WASHINGTON: The United States has transferred five men from its Guantanamo Bay prison, the Pentagon said on Wednesday (Jan 15), in a renewed push by President Barack Obama toward closing the controversial jail.
Four of the inmates were sent to Oman, while one was sent to Estonia, according to Pentagon statements. Officials said "a comprehensive review" of the cases was conducted by several US agencies before the men were moved and that all were "unanimously approved for transfer".
The four men sent to Oman are Al Khadr Abdallah Muhammad Al Yafi, Fadel Hussein Saleh Hentif, Abd Al-Rahman Abdullah Au Shabati and Mohammed Ahmed Salam. The final inmate, Akhmed Abdul Qadir, was transferred to Estonia.
The transfer of the five men leaves 122 inmates at the remote prison, which is located at a US naval base in southeastern Cuba.

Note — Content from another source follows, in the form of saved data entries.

YNa₂TlBr₆ in R3, rhombohedral, (21̄1̄3) facet by ML-r²SCAN+rVV10 -> E_surf 0.26 J m⁻²
Hf3Ni9Ge2Pd4 in Pmc21, (100) surface by ML-r2SCAN meta-GGA -> E_surf 1.93 J m⁻²
Ga8Al8GeSn3Sb8Te4 in P222, (011) surface by ML-r²SCAN+rVV10 -> E_surf 0.74 J m⁻²
LiCd2AlSiAs4 in C2, (021) surface by ML-r2SCAN meta-GGA -> E_surf 0.63 J m⁻²
Nb₂RaO₆ in P2₁/c, monoclinic, (111) facet by ML-r2SCAN meta-GGA -> E_surf 0.80 J m⁻²
Ir₇Ni in Fm3̄m, cubic, (221) facet by ML-r²SCAN+rVV10 -> E_surf 3.12 J m⁻²
TaLa₃Si₄ in Pm, monoclinic, (001) facet by ML-r2SCAN meta-GGA -> E_surf 0.98 J m⁻²
PdCoSi in P-62m, (10-10) surface by ML-r2SCAN meta-GGA -> E_surf 1.86 J m⁻²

Within ML-r2SCAN, the interface between crystalline TcW and ZrO2, with 7 O/nm² at the interface (remark: a learned potential made the glass) is found to have a work of separation W_sep without relaxation of 2.75 J m⁻².
Within ML-r2SCAN, the interface between SiPt and SiO2 (remark: a learned potential made the glass) is found to have a work of separation W_sep without relaxation of 0.66 J m⁻².
the interface between Ir3Ag and ZrO2 was studied in ML-r2SCAN (remark: a learned potential made the glass), where its work of separation W_sep without relaxation equals 1.18 J m⁻².
Zr3Be on amorphous ZrO2 was studied in ML-r2SCAN (remark: a learned potential made the glass), where its work of separation W_sep without relaxation equals 4.14 J m⁻².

| Compound | Space group | Case | Theory | Remark | Result |
|---|---|---|---|---|---|
| AlLaNi(0 0 1) surface | C2/m, no. 12 | - | ML-RPBE | - | adsorption energy of CO by RPBE -1.23 eV |
| amorphous Ge33Sn17Se50 | - | - | ML-r2SCAN+rVV10 | a learned potential made the glass | Young's modulus 28.6 GPa |
| Bi2NP | P-62m, no. 189 | - | ML-DFT (r2SCAN) | - | phonon-limited resistivity at 300 K 56 μΩ cm |
| B-terminated AlB2(10−14) covered by Fe(110) | - | - | ML-r2SCAN+rVV10 | this method failed a lab check | work of separation 3.76 J/m² |
| hexagonal ZnS(10-10) [4H polytype] deposited on Rb2PbCl6(111) | - | - | ML-r2SCAN+rVV10 with HSE06 band edges | - | valence offset (film less substrate) 1.42 eV |
| Er2CSe | P63/mmc | - | ML-DFT (r2SCAN) | - | bulk modulus 110 GPa |
| bilayer GaCl3 | - | - | ML-r2SCAN+rVV10 | this method failed a lab check | work of separation 0.163 J/m² |
| AgEuO6PbRh | P4mm, no. 99 | - | ML-DFT (r2SCAN) | - | energy of formation -1.37 eV/atom |
| amorphous Si-Te-As-S (31 at.% Te, 21 at.% As and 14 at.% S, balance Si) | - | - | ML-r2SCAN+rVV10 | a learned potential made the glass | formation energy -0.06 eV/atom |
| Hf2KLi3O10Si2 | C2/m, no. 12 | - | ML-hybrid DFT (HSE06) | - | predicted band gap 6.46 eV |
| BiCa2F | P21/c, no. 14 | fluorine-site sulfur | ML-DD-RSH-CAM | further charges may be stable | transition level above valence band (0/-1) 0.36 eV |
| amorphous indium magnesium niobium oxide (Mg/(In+Mg+Nb) = 0.17, Nb/(In+Mg+Nb) = 0.11) | - | - | ML-r2SCAN+rVV10 | a learned potential made the glass | density 6.20 g/cm³ |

Estimates, from a fitted model

ML-estimated Poissons ratio
La2Ga10Ag | 0.29
Ce0.61La0.39O1.885 | 0.31
Na4Cu | 0.33
TiCClN (Fm-3m) | 0.27
Mn1.071Ag0.02Cd0.009Te0.8S0.2 | 0.32
TaMn4Al4N | 0.22
O4B5 | 0.20
Er0.6Y0.4 | 0.25
BaH20C4O2 | 0.30
HoCoPt | 0.31
LaV3 | 0.35
Zr2W3H3N2 | 0.27
Mn2TiSe4 | 0.26
Tl3SbSe4 | 0.34
RbCaH6N3 | 0.26
Sr0.8Eu0.2O0.96 | 0.24
ScCrO4Cl | 0.28
YbMgSF3 | 0.27
PrFeGe3 | 0.27
TaCo | 0.33
Ga0.9Ge0.1 | 0.33
Ti3CoC | 0.26
SnMo2 | 0.31
Ba0.42Ni4Sb4.54Sn7.46 | 0.28
Ag2GaAlS4 | 0.36
Cd0.3Mg0.7 | 0.29
Na3KS2O8 (P21/m) | 0.27
Cu2Se3Al0.03Ge0.97 | 0.28
Mg2H14Ru14C5 (P-1) | 0.31
Sm2LiHO3 (Immm) | 0.25
Te2GaB2 | 0.21
SrIn2Ga2O7 (I4/mmm) | 0.32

At the ML-r2SCAN with HSE06 band edges level, Ag3Sb on ZnO (000-1) (remark: this method failed a lab check) shows a Schottky barrier to the conduction band of 0.85 eV.
At the ML-r2SCAN with HSE06 band edges level, Pd2Ge on AlGaN2 (000-1) (remark: this method failed a lab check) shows a Schottky barrier to the conduction band of 3.00 eV.
At the ML-r2SCAN with HSE06 band edges level, ScPd2Ga on β-Ga2O3 (010) (remark: this method failed a lab check) shows a Schottky barrier to the conduction band of 0.17 eV.
At the ML-r2SCAN with HSE06 band edges level, IrSn2 on InAlAs2(001) (remark: this method failed a lab check) shows a Schottky barrier to the conduction band of 0.64 eV.
At the ML-r2SCAN with HSE06 band edges level, PtTe on Ge (110) (remark: this method failed a lab check) shows a Schottky barrier to the conduction band of 0.69 eV.
According to ML-r2SCAN with HSE06 band edges, MgIn on InP (001) (remark: this method failed a lab check) has a Schottky barrier to the conduction band of 0.16 eV.
At the ML-r2SCAN with HSE06 band edges level, GdB2 on SiGe (110) (remark: this method failed a lab check; 4f levels left out) shows a Schottky barrier to the conduction band of 0.67 eV.
According to ML-r2SCAN with HSE06 band edges, TiSb2 on BAs(001) (remark: this method failed a lab check) has a Schottky barrier to the conduction band of 1.13 eV.
According to ML-r2SCAN with HSE06 band edges, PdTe on Ga2AsP(001) (remark: this method failed a lab check) has a Schottky barrier to the conduction band of 1.31 eV.
According to ML-r2SCAN with HSE06 band edges, ZrB2 on GaN (10-10) (remark: this method failed a lab check) has a Schottky barrier to the conduction band of 0.86 eV.
At the ML-r2SCAN with HSE06 band edges level, IrTe2 on AlP(001) (remark: this method failed a lab check) shows a Schottky barrier to the conduction band of 0.85 eV.
According to ML-r2SCAN with HSE06 band edges, PtAl2 on InP (001) (remark: this method failed a lab check) has a Schottky barrier to the conduction band of 0.40 eV.
At the ML-r2SCAN with HSE06 band edges level, Zr2Cu on AlN (000-1) (remark: this method failed a lab check) shows a Schottky barrier to the conduction band of 1.18 eV.
At the ML-r2SCAN with HSE06 band edges level, Ta3B4 on AlGaN2(0001) (remark: this method failed a lab check) shows a Schottky barrier to the conduction band of 2.27 eV.
According to ML-r2SCAN with HSE06 band edges, MgAg on H-terminated diamond(111) (remark: this method failed a lab check) has a Schottky barrier to the conduction band of 4.55 eV.
At the ML-r2SCAN with HSE06 band edges level, PtSn4 on AlN (0001) (remark: this method failed a lab check) shows a Schottky barrier to the conduction band of 2.49 eV.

| Compound | Theory | Remark | ΔVT [V] |
|---|---|---|---|
| amorphous SiO2/HfO2 with an oxide layer of 75% Ge and 25% Sr | ML-r2SCAN | a learned potential made the glass; this method failed a lab check; the HfO2 is largely crystalline | -0.407 |
| amorphous SiO2/HfO2 with an oxide layer of 50% Dy and 50% Ca, at 10.9×10¹⁴ cations/cm² | ML-r2SCAN | a learned potential made the glass; this method failed a lab check; the HfO2 is largely crystalline | -0.668 |
| amorphous SiO2/HfO2 gate stack with 75% Cs–25% Po oxide dipole layer | ML-r2SCAN | a learned potential made the glass; this method failed a lab check; the HfO2 is largely crystalline | -1.936 |
| amorphous SiO2/HfO2 gate stack with 50% C–50% Tm oxide dipole layer | ML-r2SCAN | a learned potential made the glass; this method failed a lab check; the HfO2 is largely crystalline | -0.335 |
| a-SiO2/a-HfO2 (oxide layer: 50% Tc + 50% Sn, 3.6×10¹⁴ cations/cm²) | ML-r2SCAN | a learned potential made the glass; this method failed a lab check; the HfO2 is largely crystalline | -0.101 |
| amorphous SiO2/HfO2 with an oxide layer of 75% Pm and 25% Y | ML-r2SCAN | a learned potential made the glass; this method failed a lab check; the HfO2 is largely crystalline | -0.521 |
| amorphous SiO2/HfO2 gate stack with 75% Lu–25% Ce oxide dipole layer | ML-r2SCAN | a learned potential made the glass; this method failed a lab check; the HfO2 is largely crystalline | -0.321 |
| amorphous SiO2/HfO2 with an oxide layer of 75% Ga and 25% Ba | ML-r2SCAN | a learned potential made the glass; this method failed a lab check; the HfO2 is largely crystalline | -0.409 |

an ML model of a dielectric-dependent hybrid + spin-orbit coupling gives the PbTiO3–AgNbO3 heterointerface grown on BaZr0.75Sn0.25O3(001) (remark: this method failed a lab check) a conduction band offset of the second layer with respect to the first layer of -0.32 eV.
ML-r²SCAN gives VPd in #62 an enthalpy of formation of -0.18 eV per atom.
ML-r2SCAN+rVV10 predicts that LiCdGaS3 in #14 has a shear modulus μ of 16.3 GPa.
ML-r2SCAN+U predicts that VSO2F2 in #146 has an electron effective mass m* of 9.1 m0.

{"compound": "K2(H6TeO6)(MoO4)", "space_group": "No. 15", "method": "ML-DFT-r2SCAN", "remark": "without LO-TO splitting", "highest-frequency Γ mode without LO–TO splitting [cm⁻¹]": 3621}
{"compound": "Ir3Ge", "space_group": "I4/mcm", "system": "Ir and Ge on each other's sites, charge: 0", "method": "ML-DFT-r2SCAN", "defect formation energy E_form of a closely spaced antisite pair [eV]": 1.7}
{"compound": "Ni-In-Zn compound Ni2In2Zn", "space_group": "No. 71", "system": "(001) facet", "method": "ML-DFT-PBEsol", "surface energy per unit area [J m⁻²]": 1.2}
{"compound": "amorphous Se-Ga-Ge-Sb (13 at.% Ga, 9 at.% Ge and 5 at.% Sb, balance Se)", "method": "ML-DFT-HSE06", "remark": "a learned potential made the glass", "estimated band gap excluding tail states [eV]": 2.0}
{"compound": "ML TiS3 in contact with NiSi2 (110)", "method": "ML-r2SCAN+rVV10", "unrelaxed work of separation W_sep [J m⁻²]": 0.6}
{"compound": "Cs2LuScI2O3", "space_group": "No. 2", "method": "ML-r2SCAN+rVV10", "electron effective mass [m₀]": 1.2}
{"compound": "KAcOI2", "space_group": "No. 129", "method": "ML-r2SCAN+rVV10", "hole eff. mass [m₀]": 2.2}
{"compound": "K3FeTi2O7 (potassium iron titanium oxide)", "space_group": "No. 194", "system": "neutral O monovacancy (V_O), O-rich chemical potentials", "method": "ML-DFT-r2SCAN", "ΔEf [eV]": 4.4}
{"compound": "C10H8Br2N2Pd", "space_group": "No. 15", "method": "ML-r2SCAN+rVV10", "ΔHf [eV per atom]": 0.0}
{"compound": "Pr2GaBiWO6", "space_group": "Pmn21", "method": "ML-DFT-r2SCAN", "ΔHf [eV per atom]": -2.5}
{"compound": "RuAl (110) in contact with fluorite-structured ThO2 (110)", "method": "ML-r2SCAN+rVV10", "remark": "this method failed a lab check", "W_sep [J m⁻²]": 1.3}
{"compound": "stack of two VSe2Br2 monolayers", "method": "ML-r2SCAN+rVV10", "remark": "this method failed a lab check", "work of separation W_sep [J m⁻²]": 0.23}
{"compound": "YSc3Se6 (yttrium scandium selenide)", "space_group": "No. 11", "system": "temp. 300 K", "method": "ML-r2SCAN+rVV10", "isotope-pure lattice thermal conductivity (LTC) [W/m·K]": 2.4}
{"compound": "amorphous Si23.3Y8.3Al7.9O39.3N21.2", "method": "ML-DFT-r2SCAN", "remark": "a learned potential made the glass", "estimated bandgap with tail states [eV]": 3.6}
{"compound": "film of R3m NiS (11-20) on P-3m1 ZrS2 (0001)", "method": "ML-r2SCAN+rVV10", "remark": "this method failed a lab check", "W_sep [J m⁻²]": 0.3}
{"compound": "ErZn12/AlN (0001) Schottky contact", "method": "ML-r2SCAN with HSE06 band edges", "remark": "this method failed a lab check; 4f levels left out", "electron Schottky barrier [eV]": 2.5}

It is the first prisoner transfer of the year, after a total 28 inmates were moved in 2014. In December, six Guantanamo inmates were transferred to Uruguay in South America after spending 12 years in the prison without being charged.
URUGUAY TOOK SIX
Uruguay’s leftist President Jose Mujica had announced in March that the South American country would take in the inmates on "humanitarian grounds", in a bid to help Obama fulfil his long-delayed promise to close the prison set up in the wake of the 9/11 attacks.
One was Syrian national Jihad Diyab, 43, who had staged a hunger strike and requested a US court to order prison officials to stop force-feeding him. The others were three other Syrians, a Palestinian and a Tunisian. All were in their 30s and 40s and among the first detainees sent to Guantanamo in 2002.
They had been cleared for release, but the US ruled they could not be sent to their home countries for security reasons.
A total of 779 prisoners have been held at Guantanamo in the nearly 13 years since the detention center was set up at the US naval base in the southeastern corner of Cuba.
Thwarted by Congress in his effort to close the prison, Obama has had to rely on a handful of countries that have agreed to accept detainees. Uruguay is the first South American country to do so.
The prison was set up to hold alleged terror suspects after the September 11, 2001 attacks. But human rights groups have condemned the jail as a "legal black hole," where inmates languish for years without being tried in court.
Obama’s envoy overseeing the release of Guantanamo inmates, Cliff Sloan, resigned in December after reportedly becoming frustrated at how long it took the Pentagon to approve transfers of detainees.